In one embodiment, different information codes may be generated for different transaction models depending on which detectors are fired. The information codes give suitable information back to the merchant based on the triggered tests that may be used to generate or evaluate the rules. As an example, a credit card detector test may be fired true if the merchant account of a consumer used for the transaction involves a high number of credit cards (e.g., more than 5). In one embodiment, the credit card detector test may be implemented as being true if the points generated by a set of detectors add up to 25 or more and false if the points are below 25. The information code gives suitable information back to the merchant based on the triggered test, for example, the information code may indicate “multiple credit cards”. There may be a rule in the profile which takes into account the information code and other conditions for accepting or rejecting the transaction. For example, a rule may specify that if the information code indicates “multiple credit cards” and if the transaction amount is over $500, reject the transaction. In another example, a detector may be fired true if the shipping address does not match with the billing address for the transaction. Accordingly, an information code indicating “multiple matches billing shipping” may be returned to the merchant. A rule in the profile that checks for whether the shipping address matches with the billing address may be triggered if the information code is equal to “multiple matches billing shipping”. Accordingly, the transaction may be rejected or sent for review.

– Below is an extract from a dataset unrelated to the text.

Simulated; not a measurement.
{"formula": "ZrAl2Si", "space_group": "I-4m2", "property": "optical response and colour of a metal", "method": {"name": "r²SCAN", "program": "dft", "known_error": "In our tests on 21 metals, its reflectance near 633 nm missed the measured one by 4 percentage points in the median, but by 19 to 28 in copper, TiN and AuAl₂, and in an earlier test by 38 in VN."}, "notes": ["The spectrum is that of independent particles, without local fields or spin–orbit coupling. The free electrons' damping isn't calculated, but taken as 0.1 eV. The transitions between bands are smeared by 0.1 eV, and their lifetimes, which would smooth peaks and dips, are left out.", "A reflectance is a flat surface's at normal incidence, and the colour is that of its mirror reflection in daylight. They and ε are means over polarisations. The film is free-standing and has that mean ε, and the sunlight is AM1.5G. The sphere is far smaller than the wavelength, and a value for a range is a mean over photon energy. The dip is the lowest clear local minimum from 390 to 750 nm, and its place is only rough.", "The lowest plasmon is taken as the first energy at which ε₁ rises through zero with an ε₂ under 2, or under 5 if that zero is sharp. The strongest peak of energy loss can lie far higher. Over 8 eV ε₁ often grazes zero, so the plasmon can be many eV wide, and another zero could have counted. Its energy hasn't been tested against measurement."], "caution": "The crystal's structure or ground state is in some doubt; see the notes after the results.", "values": {"unscreened_plasma_energy_of_free_electrons_eV": 2.75, "least_unscreened_plasma_energy_over_polarisations_eV": 2.13, "polarisation_of_plasmon_and_onset": "across c", "lowest_plasmon_eV": 17.35, "interband_onset_eV": null, "reflectance_percent": {"450 nm": 54, "550 nm": 53, "633 nm": 55, "650 nm": 54}, "permittivity_at_633_nm": {"ε1": 17, "ε2": 27}, "dip_in_reflectance": {"wavelength_nm": 480, "reflectance_percent": 52}, "interband_ε2": {"0.5 eV": 11, "0.75 eV": 15, "1 eV": 31, "1.25 eV": 34, "1.5 eV": 26, "2 eV": 28, "3 eV": 37, "5 eV": 13}, "colour_CIELAB": {"L*": 78, "a*": 2, "b*": -1, "C*": 2}, "sunlight_absorbed_by_an_opaque_piece_percent": 45, "daylight_through_a_10_nm_film_percent": 16, "width_of_hyperbolic_range_eV": 0.0, "absorption_of_a_small_sphere_in_water_um2_per_um3": {"400 to 700 nm": 6.5, "700 to 1350 nm": 2.9}, "mean_interband_ε2_from_800_to_2500_nm": 25}, "structure": {"cell": {"a": 3.897, "c": 8.647}, "sites": [["Zr", "2a", 0, 0, 0], ["Al", "2b", 0, 0, 0.5], ["Al", "2c", 0, 0.5, 0.25], ["Si", "2d", 0, 0.5, 0.75]], "relaxed_in": "r²SCAN", "starting_structure": "a calculated one from the Materials Project"}, "ground_state": {"method": "r²SCAN", "program": "dft", "energy_above_hull_meV_per_atom": 52, "magnetic_order": "none"}, "notes_on_the_results": {"notes": ["The free electrons' plasma energy is 2.75 eV (3.0 across c and 2.1 along c). The plasmon is given for light polarised across c, where the crystal conducts best. That polarisation's ε₁ first rises through zero at 0.53 eV, but with an ε₂ of 15 that is too damped to count as a plasmon. The lowest zero that is sharp, or has little loss, is the plasmon at 17.35 eV.", "Up to 8 eV, the mean ε₂ of the transitions between bands has local peaks of 41 at 1.2 eV and 38 at 3.1 eV. For light polarised across c, the ε₂ of the transitions between bands is already over 1 at 0.3 eV, the lowest energy that is looked at, so no onset is given. A clear window, in which it stays under 1 just above the plasmon, is looked for only where the plasmon lies under 5 eV.", "At 633 nm, depending on the polarisation, it reflects 53% across c and 59% along c, a contrast of 6 points.", "The absorption of a small sphere of it in water has no strong, clear peak between 0.5 and 5 eV, but rises to 35 μm² per μm³ by 5 eV. The sphere's plasmon needs ε₁ near −3.5 and a small ε₂.", "From 3.01 eV to 3.31 eV, ε₁ is negative for one polarisation and positive for another, and that is the widest of several such stretches. But to count as hyperbolic it has to be larger in size than ε₂ in both, and no such range is 0.05 eV wide. Within that stretch it comes nearest at 3.14 eV, where ε is 8.0 + 37i across c and −8.1 + 36i along c.", "The remaining notes are on the crystal's structure and ground state.", "Another structure of this formula, one from Alexandria in space group I4/mmm, lies 10 meV per atom below the crystal."]}, "run_times": {"this_property": ["r²SCAN single point with independent-particle optics (4 atoms, 864 k-points, 38 bands, k·p interpolation between the k-points): 30 s on 4 vCPUs (Intel Xeon)."]}}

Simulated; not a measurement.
{"material": "amorphous Ta₇₂Hf₂₂Zr₆ oxide", "family": "optical oxide films and glasses", "design": {"base": "Ta", "second": "Hf", "second_percent": 22, "third": "Zr", "third_percent": 6, "fourth": null, "fourth_percent": 0}, "nominal_atomic_percent": {"Hf": 6.55, "O": 70.24, "Ta": 21.43, "Zr": 1.79}, "method": "One cell of this glass, which learned potentials quenched from the melt and DFT then relaxed. One cell's values scatter about the glass's. Springs kept the hot anions from pairing. So fast a quench leaves more disorder than a real glass has, and the composition may really crystallise or unmix. VASP then calculated the cells in r²SCAN+rVV10 at one k-point, without spin. A cell counts as relaxed if no force is over 0.15 eV/Å. A learned potential proposes how the ions follow a strain or a field, and directions in which it slides are pinned. That can leave one cell's modulus a fifth too high. The moduli are Voigt's averages, an upper bound. Neighbours are counted within 1.32 times the cation's usual distance to its three nearest anions, and their means are over the cations. The mean bond length averages each kind of bond's median. The formation energy is from the elements' crystals and molecules, whose runs had their own cutoff and k-meshes, with no correction. The electrons' responses are plain r²SCAN's. The spectrum is of independent electrons on a finer mesh, with the empty bands raised by HSE06's shift. Tauc's line is fitted where α is 30,000 to 200,000 per cm, and no gap is given where it ends well below the cells' lowest transitions. The index is at 633 nm, from ε∞ in a finite field, with that spectrum's dispersion.", "check_against_measurements": {"summary": "Against measurements on dense films and bulk glasses of oxides and oxynitrides, this method's mean error, and its root-mean-square error in a change, were: density 1% low and 5% (45 cases); Young's modulus 18% low and 21% (29 cases); index 1% high and 3% (34 cases); dielectric constant κ 3% low and 37% (76 cases); Tauc gap 13% low and 23% (31 cases, and 1 with no value). Over amorphous materials of all sorts, they were 1% high and 2% for 50 bond lengths, and 1% high and 13% for 53 coordination numbers. No formation energy or thermal conductivity was compared.", "properties": {"density": {"bar": "met", "least_change_taken_as_resolved": "12%"}, "Young's modulus": {"bar": "missed, with an error in a change of 21% (23% among films), against a bar of 11% and 64% for predicting no change", "least_change_taken_as_resolved": "26%"}, "refractive index": {"bar": "missed, with an error in a change of 4.1% among films, against a bar of 3.5% and 19% for predicting no change", "least_change_taken_as_resolved": "7%"}, "dielectric constant κ": {"bar": "missed, with an error in a change of 37% (45% among films), against a bar of 15% and 90% for predicting no change", "least_change_taken_as_resolved": "57%"}, "Tauc gap": {"bar": "missed, with an error in a change of 23%, against a bar of 9% and 39% for predicting no change", "least_change_taken_as_resolved": "26%"}, "mean bond length": {"bar": "missed, with an error in a change of 2.7% among films, against a bar of 2% and 22% for predicting no change", "least_change_taken_as_resolved": "4%"}, "mean coordination number": {"bar": "missed, with an error in a change of 13% (15% among films), against a bar of 10% and 69% for predicting no change", "least_change_taken_as_resolved": "17%"}}}, "atoms_in_the_cell": {"Hf": 7, "O": 73, "Ta": 22, "Zr": 2}, "density_g_per_cm3": 7.727, "youngs_modulus_gpa": 107.872, "mean_coordination": 5.839, "mean_bond_length_angstrom": 2.017, "formation_energy_ev_per_atom": -3.191, "static_dielectric_constant": 18.288, "refractive_index": 2.091, "tauc_gap_ev": 4.785, "bulk_modulus_gpa": 90.781, "shear_modulus_gpa": 41.427, "electronic_dielectric_constant": 4.202, "hse06_gap_between_levels_at_gamma_ev": 4.552, "failures": [], "structure_from_the_learned_potential": {"cubic_cell_side_angstrom": 11.271, "positions_angstrom": {"Hf": [[2.589, 1.926, 9.193], [9.66, 4.13, 1.937], [5.273, 7.953, 5.653], [11.254, 4.458, 10.334], [10.767, 3.165, 5.092], [2.457, 7.734, 1.089], [2.3, 7.996, 4.831]], "O": [[10.587, 1.285, 5.803], [3.535, 4.816, 8.731], [9.842, 6.748, 5.507], [5.404, 3.34, 7.245], [4.64, 8.01, 1.128], [2.571, 6.7, 7.428], [10.177, 2.951, 9.381], [3.959, 6.833, 4.971], [9.238, 4.581, 11.172], [7.189, 8.007, 2.255], [8.503, 10.399, 8.632], [5.368, 7.693, 7.721], [2.591, 5.78, 1.724], [4.322, 3.978, 0.433], [5.454, 6.078, 9.688], [10.764, 11.233, 0.441], [0.533, 5.184, 8.502], [7.684, 9.784, 4.439], [0.911, 8.965, 0.18], [2.871, 8.538, 3.018], [7.712, 3.785, 2.434], [10.21, 2.419, 3.212], [10.975, 7.627, 7.617], [1.865, 3.506, 10.495], [4.458, 2.165, 9.513], [0.495, 7.615, 2.081], [1.706, 0.268, 5.125], [1.08, 6.561, 4.322], [3.415, 4.467, 5.82], [5.74, 10.659, 7.759], [0.756, 9.212, 5.228], [7.307, 7.673, 10.497], [7.082, 7.318, 5.217], [9.218, 9.02, 1.15], [11.235, 6.381, 10.803], [6.304, 5.478, 1.067], [2.736, 2.732, 2.304], [2.894, 0.285, 8.005], [0.401, 4.128, 1.133], [1.048, 0.603, 2.307], [5.624, 1.775, 1.946], [7.588, 1.737, 7.806], [5.113, 4.112, 3.551], [1.907, 0.663, 10.587], [0.497, 4.765, 6.125], [9.471, 8.27, 3.648], [10.076, 8.64, 9.996], [9.678, 9.848, 6.197], [7.292, 3.894, 9.165], [9.341, 4.012, 6.552], [0.184, 10.454, 7.879], [6.201, 10.368, 1.751], [1.331, 2.797, 4.49], [5.155, 9.264, 4.109], [9.876, 10.745, 3.211], [6.906, 3.187, 5.281], [3.68, 0.096, 3.013], [8.082, 1.061, 10.414], [4.008, 1.847, 4.946], [3.537, 9.227, 6.212], [8.229, 0.319, 1.722], [9.472, 2.341, 0.828], [6.941, 5.427, 7.105], [8.332, 8.161, 7.451], [3.512, 8.892, 9.136], [3.04, 9.909, 0.964], [2.857, 6.882, 10.53], [9.74, 6.304, 1.802], [9.11, 5.861, 8.573], [6.662, 2.844, 0.057], [10.271, 4.833, 3.788], [1.888, 2.927, 7.655], [5.906, 11.25, 10.432]], "Ta": [[2.432, 1.417, 3.847], [5.945, 3.717, 1.916], [7.116, 0.256, 8.821], [8.603, 2.977, 10.339], [0.107, 10.827, 6.015], [7.465, 3.629, 7.014], [10.412, 5.836, 7.264], [1.368, 10.841, 0.648], [10.548, 7.802, 0.506], [8.599, 8.368, 5.414], [2.422, 4.053, 1.083], [3.937, 10.081, 7.813], [4.916, 3.382, 5.382], [2.162, 4.732, 7.191], [10.021, 9.158, 8.251], [4.449, 9.788, 2.5], [10.655, 6.707, 3.553], [8.193, 9.73, 2.597], [10.204, 0.873, 2.031], [6.664, 0.839, 0.662], [3.779, 6.863, 8.928], [6.359, 7.285, 0.79]], "Zr": [[7.202, 6.79, 8.572], [5.245, 3.937, 9.785]]}}, "structure_relaxed_by_dft": {"cubic_cell_side_angstrom": 11.224, "positions_angstrom": {"Hf": [[2.495, 1.939, 9.132], [9.616, 4.108, 1.914], [5.236, 7.854, 5.613], [11.16, 4.473, 10.247], [10.817, 3.262, 5.07], [2.365, 7.74, 1.006], [2.248, 7.959, 4.795]], "O": [[10.55, 1.445, 5.842], [3.649, 4.896, 8.64], [9.851, 6.732, 5.445], [5.499, 3.278, 7.347], [4.536, 7.981, 1.012], [2.587, 6.754, 7.349], [10.183, 2.871, 9.372], [3.906, 6.77, 4.917], [9.182, 4.474, 11.11], [6.961, 7.83, 2.13], [8.329, 10.289, 8.526], [5.416, 7.559, 7.695], [2.529, 5.79, 1.629], [4.317, 3.939, 0.44], [5.408, 6.208, 9.887], [10.609, 11.045, 0.654], [0.615, 5.186, 8.447], [7.57, 9.651, 4.435], [0.882, 8.967, 0.066], [2.811, 8.494, 2.962], [7.679, 3.697, 2.434], [10.226, 2.475, 3.224], [10.991, 7.663, 7.565], [1.873, 3.568, 10.392], [4.369, 2.156, 9.514], [0.415, 7.715, 2.001], [1.584, 0.253, 4.936], [1.106, 6.521, 4.156], [3.579, 4.426, 5.848], [5.675, 10.889, 7.697], [0.686, 9.123, 5.157], [7.49, 7.533, 10.511], [7.0, 7.147, 5.101], [9.103, 8.992, 1.195], [11.156, 6.39, 10.738], [6.306, 5.35, 1.057], [2.77, 2.75, 2.29], [2.764, 0.332, 7.912], [0.378, 4.076, 1.077], [1.071, 0.709, 2.26], [5.677, 1.681, 1.992], [7.743, 1.956, 8.299], [5.176, 3.987, 3.617], [1.663, 0.729, 10.477], [0.598, 4.887, 6.057], [9.327, 8.226, 3.588], [10.026, 8.747, 9.902], [9.458, 9.758, 6.139], [7.263, 4.185, 9.235], [9.405, 4.075, 6.557], [0.041, 10.504, 7.591], [6.149, 10.231, 1.691], [1.436, 2.856, 4.522], [5.113, 9.122, 4.023], [10.186, 10.945, 3.737], [7.004, 3.007, 5.403], [3.704, 0.088, 3.004], [8.167, 0.851, 10.539], [4.022, 1.766, 5.018], [3.567, 9.209, 6.141], [8.221, 0.175, 2.027], [9.394, 2.256, 0.884], [6.992, 5.402, 7.012], [8.315, 7.966, 7.418], [3.624, 8.966, 9.048], [2.959, 9.928, 0.935], [2.751, 6.945, 10.39], [9.688, 6.277, 1.742], [9.229, 5.782, 8.637], [6.65, 2.698, 0.005], [10.234, 4.852, 3.746], [1.911, 2.981, 7.581], [5.906, 11.141, 10.462]], "Ta": [[2.466, 1.441, 3.813], [5.913, 3.616, 1.928], [7.065, 0.267, 8.911], [8.563, 2.834, 10.287], [11.068, 10.835, 5.582], [7.548, 3.64, 7.091], [10.452, 5.87, 7.231], [1.286, 10.837, 0.625], [10.438, 7.864, 0.38], [8.499, 8.203, 5.41], [2.394, 4.048, 1.039], [3.914, 10.174, 7.697], [5.011, 3.262, 5.439], [2.244, 4.769, 7.126], [9.994, 9.214, 8.098], [4.358, 9.69, 2.45], [10.605, 6.725, 3.453], [7.904, 9.426, 2.58], [10.146, 0.833, 2.212], [6.754, 0.724, 0.76], [3.784, 6.946, 8.859], [6.183, 7.094, 0.567]], "Zr": [[7.281, 6.609, 8.638], [5.216, 3.913, 9.726]]}}, "run_times": ["melt and quench on the learned potential PET-MAD-S 1.6 (with VASP's single points, to correct its pressure), 6 runs (101 to 104 atoms): 6,402 to 12,570 s each on 4 vCPUs (AMD EPYC, Intel Xeon).", "r²SCAN+rVV10 relaxation in VASP, 6 runs (101 to 104 atoms): 387 to 5,026 s each on 16 vCPUs (AMD EPYC, Intel Xeon).", "r²SCAN response to a field in VASP, 4 runs (101 to 104 atoms): 1,949 to 3,487 s each on 16 vCPUs (AMD EPYC).", "r²SCAN+rVV10 force constants in VASP, 4 runs (101 to 104 atoms): 601 to 921 s each on 16 vCPUs (AMD EPYC, Intel Xeon).", "r²SCAN+rVV10 elastic constants in VASP, 6 runs (101 to 104 atoms): 1,292 to 1,478 s each on 16 vCPUs (AMD EPYC, Intel Xeon).", "HSE06 levels in VASP, 4 runs (101 to 104 atoms): 314 to 1,275 s each on 16 vCPUs (AMD EPYC, Intel Xeon).", "r²SCAN optical spectrum in VASP, 4 runs (101 to 104 atoms): 745 to 1,023 s each on 16 vCPUs (AMD EPYC)."]}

In one embodiment of the invention, a point can be assigned to each rule that can be weighted. Multiple fraud rules can be applied to a single profile such that each rule can contribute to an overall profile fraud score. This gives the merchant a score for the transaction by adding up the points for each rule. The profile score of the transaction can be used by the merchant to determine transaction decision rule (accept, reject, review, or monitor). For example, a transaction with a score over 75 may be rejected, a transaction with a score less than 25 may be approved, a transaction with a score between 25 and 50 may be monitored and a transaction with a score between 50 and 75 may be forwarded for review. Details of generating a scoreboard based on a merchant profile can be found in co-pending U.S. application No. 61/599,797, entitled “Custom Scoreboard and Hybrid Fraud Model” by Andrew John Bruno Naumann Zu Koenigsbrueck and Cory H. Siddens, and B. Scott Boding, filed on Feb. 16, 2012.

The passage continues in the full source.